The 10-year Treasury Note yield may be on the verge of breaking out of its slump.
After stabilizing over the past several weeks, Wells Fargo Securities' Michael Schumacher predicts the current risk backdrop will re-energize yields in the coming weeks.
He lists the Federal Reserve's high level of comfort surrounding rising inflation, the massive amount of fiscal and monetary stimulus in the pipeline and the economic data's strength.
"It's a recipe for yields to go up and perhaps pretty significantly," the firm's head of macro strategy told CNBC's "Trading Nation" on Friday.

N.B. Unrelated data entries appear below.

Properties predicted by machine learning for known or invented materials

| Formula | Symmetry | Theory | Formation energy from the elements [eV per atom] |
|---|---|---|---|
| cubic LuHf$_2$GaBiRh$_2$ | No. 216 | ML-r²SCAN+rVV10 | -0.73 |
| tetragonal HfTiIr | No. 107 | ML-r²SCAN | -0.71 |
| triclinic Li$_{10}$H$_7$F$_2$CrO$_2$ | No. 2 | ML-r²SCAN+rVV10 | -1.29 |
| CaGa2As2O7 | R32 | ML-r²SCAN | -1.99 |
| monoclinic ordered Mn$_3$Sn$_{0.125}$Si$_{0.875}$O$_4$F$_2$ | No. 8 | ML-r²SCAN+U | -2.60 |
| monoclinic Ge$_{13}$H$_{14}$FNO$_7$S | No. 4 | ML-r²SCAN+rVV10 | -0.62 |
| tetragonal Nb$_4$CrGa$_4$S$_3$O$_{24}$ | No. 102 | ML-r²SCAN+U | -2.22 |
| monoclinic La$_6$SiAs$_2$Te$_3$ | No. 12 | ML-r²SCAN+rVV10 | -1.75 |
| Compound | Space group | Case | Functional | Remark | Result |
|---|---|---|---|---|---|
| β-AlIn0.5Ga0.5O3/β-AlGaO3 heterojunction grown on β-Al0.25Ga1.75O3(−201) | - | - | an ML model of a dielectric-dependent hybrid+SOC | this method failed a lab check | conduction band offset of β-AlGaO3 with respect to β-AlIn0.5Ga0.5O3 0.60 eV |
| OS | Fddd | - | ML-r2SCAN+rVV10 | - | hole mass 1.76 m_0 |
| RuSrO5 | P21/c | - | ML-r²SCAN | - | predicted energy gap 0.83 eV |
| Ra2AgIO6 | Fm-3m | - | ML-r²SCAN | - | hole mass 1.29 m_0 |
| 4H-SiC channel with an a-Si3N4 dielectric | - | - | ML-r2SCAN with hybrid band edges | a learned potential made the glass; this method failed a lab check | conduction band offset of Si3N4 with respect to 4H-SiC 1.37 eV |
| Ir2RuNb (111) | P4/mmm | - | ML-r²SCAN | - | workfunction 4.96 eV |
| Sn2OF2 | P1 | - | ML-r²SCAN | - | hole mass 1.42 m_0 |
| Al0.3125Ga0.6875Sb/Hg0.25Cd0.75Se heterojunction grown on InP(001) | - | - | ML-HSE06+SOC | this method failed a lab check | valence band offset of Al0.3125Ga0.6875Sb with respect to Hg0.25Cd0.75Se 1.23 eV |
| Cr3Ga in contact with Ga2AsP(110) | - | - | ML-r²SCAN | - | energy per unit interface area 1.62 J/m2 |
| LaN (100) | Fm-3m | - | ML-LDA | - | workfunction 2.79 eV |
| amorphous Ge15Sb16Se45Te24 | - | - | ML-r2SCAN with HSE06's shift | a learned potential made the glass; this method failed a lab check | predicted Tauc-plot optical bandgap 1.15 eV |
| Ag | P63/mmc | Al as a dilute alloying solute | ML-r²SCAN | - | solution enthalpy referenced to the pure solute element -0.16 eV |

The 10-year yield is hovering around 1.50%, falling almost 5% over the past month. But it's up 70% so far this year and 155% over the last 52-weeks. Schumacher expects the 10-year yield to end the year between 2.10% and 2.40%.

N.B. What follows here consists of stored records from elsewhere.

ErAl<sub>13</sub> (Fm-3c) by ML-DFT (r2SCAN) → bulk resistivity at room temperature 23.2 μΩ cm
AlN(000-1) contacted by Ni<sub>3</sub>B by ML-r²SCAN with HSE06 band edges (remark: this method failed a lab check) → Schottky barrier height for electrons 2.47 eV
Pm-3m TiRu(110) on F-43m AlAs(100) by ML-r²SCAN+rVV10 (remark: this method failed a lab check) → work of separation W<sub>sep</sub> 2.84 J/m^2
Rb2PaTaO6 (P4mm), (001) surface by ML-DFT (r2SCAN) → γ<sub>surf</sub> 0.61 J/m^2
LiGaS<sub>2</sub> (R-3m) by ML-DFT (r2SCAN) → electronic dielectric constant 6.52
a-ZrO<sub>2</sub> covered by crystalline Al<sub>3</sub>Mo by ML-DFT (r2SCAN) (remark: a learned potential made the glass; this method failed a lab check) → gate electrode EWF 3.69 eV
amorphous Te<sub>0.7</sub>Zr<sub>0.3</sub>O<sub>x</sub> by ML-r²SCAN+rVV10 (remark: a learned potential made the glass) → per-atom formation energy -1.85 eV atom⁻¹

"It sounds aggressive," he said. "But when you think about the move that happened in February and March, it's really not that extreme a move."

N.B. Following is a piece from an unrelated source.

Approximate values from a learned model for known or invented materials (not simulated directly)

At the ML-r²SCAN level, VLi2AgS4 (I-42m) shows a B0 of 40.9 GPa.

Schumacher warns the opposite is true for inflation.
"We've got inflation rising pretty significantly for the next few months," he added. "When you think back to a year ago, economies were in lockdown. Inflation actually came down quite a bit."
And, that could become a wake-up call for investors and government officials as soon as May. Schumacher notes that's the last base effect month, a term used by economists to describe an abrupt increase or decrease in data.
"That's going to pose a difficult problem frankly for the Fed and further policymakers," Schumacher said. "They'll have to figure out, hey, is this actually a real increase in inflation? Is it going to be sustained or is going to be short-lived?"